*Brief*
According to the interview about global affairs study at Notre Dame, in which city and country was research conducted during the weeklong fall break?

*Quoted passage*
Due to these disparities, I am interested in gendered migration and educational empowerment among migrant youth worldwide. During my first semester at Notre Dame I took Introduction to Global Affairs and Integral Human Development with Professor Diane Desierto. In this course we looked at development through the lenses of individuals, communities, groups, and populations. Because of the meaningful discussions in class, weekly reflective journals, and research assignments that focused on the integral human development of all individuals (regardless of socioeconomic status, race, and immigration status), I fell in love with the class and decided to add it as my major.
Were you always interested in topics related to global affairs?
I always knew I wanted to study something in the realm of migration, gender, and education. However, it was only after taking Introduction to Global Affairs that I learned about the importance of advocating for the universal right of all individuals; that I cemented my interest in civil and human rights.
What has been your favorite class in the program and why?
My favorite class in the program has been Human Rights Reparations: Design and Compliance, taught by ProfessorAnibal Perez-Linan, who also is the director of the Keough School’s Kellogg Institute for International Studies. In this course we analyzed the factors that lead states to comply with international court orders. Through advanced methodological tools such as R Studio, we analyzed and predicted compliance and participated in research projects integrated into the Notre Dame Reparations Design and Compliance Lab (NDRL). I was the only sophomore in a class full of masters, law, and doctoral students and was able to connect with like-minded young professionals dedicated to ensuring the betterment of underserved communities worldwide.
Have you conducted any related research or independent study?
During Notre Dame’s weeklong fall break I conducted research in Rome, Italy through an undergraduate grant from the Keough School’s Nanovic Institute for European Studies. I met with the leaders of immigrant rights nongovernmental organizations, professors, and priests to discuss how the rhetoric around immigration policy affects the construction of race and immigration laws in modern-day Italy. This experience cemented my passion for migration and displacement in Latin America and the Euro-Mediterranean region. Next spring I will study abroad in Morocco as part of my global affairs study and will research migration patterns among women and children.

*Data extract*

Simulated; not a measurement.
{"formula": "BiCuW2O8", "space_group": "P-1", "property": "point defect", "of": {"defect": "O vacancy", "site": ["O", "2i", 0.4965, 0.7255, 0.9244]}, "method": {"name": "HSE06 supercell at one k-point, with the atoms held where r²SCAN left them after a search in PBEsol, and corrected for its size", "program": "VASP 6.6.1, with our DFT code for the band gap and the permittivities, and pydefect 0.10.1 for the correction", "known_error": "Seven anion vacancies' levels were 0.5 eV from measured ones on average."}, "notes": ["The remaining notes are on the crystal's structure and ground state.", "A measured crystal that otherwise matches it is reported with a distortion to a lower symmetry, which the calculated one lacks.", "r²SCAN binds monovalent Cu in oxides too weakly against divalent Cu and the metal, by about 0.1 eV for each Cu atom in our test against measurement. So it makes Cu₂O unstable against CuO and Cu, though the real one is stable.", "r²SCAN puts Cu's and Ag's filled d levels too high, so such a compound's gap is typically 0.8 to 1.5 eV too narrow, and can close.", "With spin–orbit coupling a gap in r²SCAN is usually too narrow, so it needn't be nearer the real one than the gap without."], "caution": "Some of these results are doubtful; see the notes after them.", "structure": {"cell": {"a": 5.01, "b": 6.052, "c": 6.161, "alpha": 109.45, "beta": 92.08, "gamma": 112.49}, "sites": [["Bi", "1a", 0, 0, 0], ["Cu", "1f", 0.5, 0, 0.5], ["W", "2i", 0.2443, 0.4767, 0.6667], ["O", "2i", 0.003, 0.254, 0.7759], ["O", "2i", 0.032, 0.6899, 0.6623], ["O", "2i", 0.4608, 0.2968, 0.5227], ["O", "2i", 0.4965, 0.7255, 0.9244]], "relaxed_in": "r²SCAN", "starting_structure": "a measured one from the Crystallography Open Database"}, "values": {"host_band_gap_eV": 2.35, "stable_charges": [2, 1, 0, -1, -2], "transition_levels": [{"charges": "+2/+1", "above_valence_band_eV": 0.99, "below_conduction_band_eV": 1.36}, {"charges": "+1/0", "above_valence_band_eV": 1.15, "below_conduction_band_eV": 1.2}, {"charges": "0/-1", "above_valence_band_eV": 1.33, "below_conduction_band_eV": 1.02}, {"charges": "-1/-2", "above_valence_band_eV": 1.81, "below_conduction_band_eV": 0.54}]}, "ground_state": {"method": "r²SCAN", "program": "our DFT code", "energy_above_hull_meV_per_atom": 28, "magnetic_order": "none"}, "notes_on_the_results": {"notes": ["Charges from +2 to −2 were calculated, in a supercell of 60 atoms whose images lie 9.5 Å apart. There, at one mean-value k-point, away from Γ, VASP relaxed eleven defect structures with PBEsol, and then, with r²SCAN, the best at each charge that the defect held. A relaxation stops, often at its first step in the second functional, once it is predicted to gain under 4 meV more in the first or 8 meV in the second, and that gain is counted. One that runs out of steps may have up to 50 meV left. The size correction (after Kumagai and Oba) uses a static permittivity of 20 to 78 by axis. Of three sites it is on the one that is lowest at a charge of +2, by 0.11 and 0.32 eV in PBEsol. Its other charges were started only there, and on another site its levels may differ. Of the eight sites that O has, only three were calculated.", "VASP then ran HSE06 on five of the defect's structures and on the perfect cell, with the atoms held. Those are the states that were stable in r²SCAN or might become so, and the hybrid hasn't tested any other charge. The valence-band top is the perfect cell's highest level, moved by r²SCAN's step from its k-point to the true top, and the gap of 2.3 eV is HSE06's by our DFT code. These values leave out spin–orbit coupling, which narrows the ground state's gap by 0.41 eV.", "As the Fermi level rises through the gap, the defect's charge goes from +2 to +1, then 0, then −1, then −2. (+2/+1) lies 0.99 eV above the valence-band top and 1.36 eV below the conduction-band bottom. (+1/0) lies 1.15 eV above the valence-band top and 1.20 eV below the conduction-band bottom. (0/−1) lies 1.33 eV above the valence-band top and 1.02 eV below the conduction-band bottom. (−1/−2) lies 1.81 eV above the valence-band top and 0.54 eV below the conduction-band bottom.", "Counting from the valence-band top, the study from r²SCAN's energies, in the same gap, has (+2/+1) at 1.10 eV; (+1/0) at 1.17 eV; (0/−1) at 1.45 eV; (−1/−2) at 1.75 eV.", "At a charge of +2, its nearest W (at first 1.79 Å away) moves about 0.35 Å outwards. At a charge of +1, with one unpaired electron and 83% of the atoms' spin on one W, its nearest W (at first 1.79 Å away) moves about 0.25 Å outwards. At a charge of 0, its nearest W (at first 1.79 Å away) moves by under 0.05 Å on average. At a charge of −1, with one unpaired electron and 78% of the atoms' spin on one W, its nearest W (at first 1.79 Å away) moves by under 0.05 Å on average. At a charge of −2, its nearest W (at first 1.79 Å away) moves about 0.05 Å inwards.", "The charges +1 and 0 are stable by 0.09 eV at most, which is within this method's error, so they may not all be stable.", "The remaining notes are on the crystal's structure and ground state.", "The crystal's relaxation began in space group P1 with 12 atoms in the primitive cell, and ended within 0.03 Å of the higher symmetry of space group P-1."]}, "run_times": {"this_property": ["Our DFT code, r²SCAN single point (12 atoms, 64 k-points): 11 s on 4 vCPUs (AMD EPYC).", "Our DFT code, r²SCAN single point (12 atoms, 240 k-points): 10 s on 16 vCPUs (AMD EPYC).", "Our DFT code, HSE06 single point with band energies (12 atoms, 120 k-points, bands at 5 k-points): 4.8 min on 16 vCPUs (AMD EPYC).", "Our DFT code, r²SCAN single point with band energies (12 atoms, 120 k-points, bands at 4 k-points): 25 s on 4 vCPUs (AMD EPYC).", "Our DFT code, r²SCAN DFPT Γ-point phonons, permittivity and Born charges with their ground state (12 atoms, 150 k-points, further k-points of its own for the field's response): 81 s on 16 vCPUs (AMD EPYC).", "pydefect, finite-size charge corrections, 18 runs: 2 to 3 s each on 4 vCPUs, summing to 46 s.", "Its runs, timed or not, include those on the perfect crystal, and the semilocal search for the defect's structures."]}}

*Result below*
Rome, Italy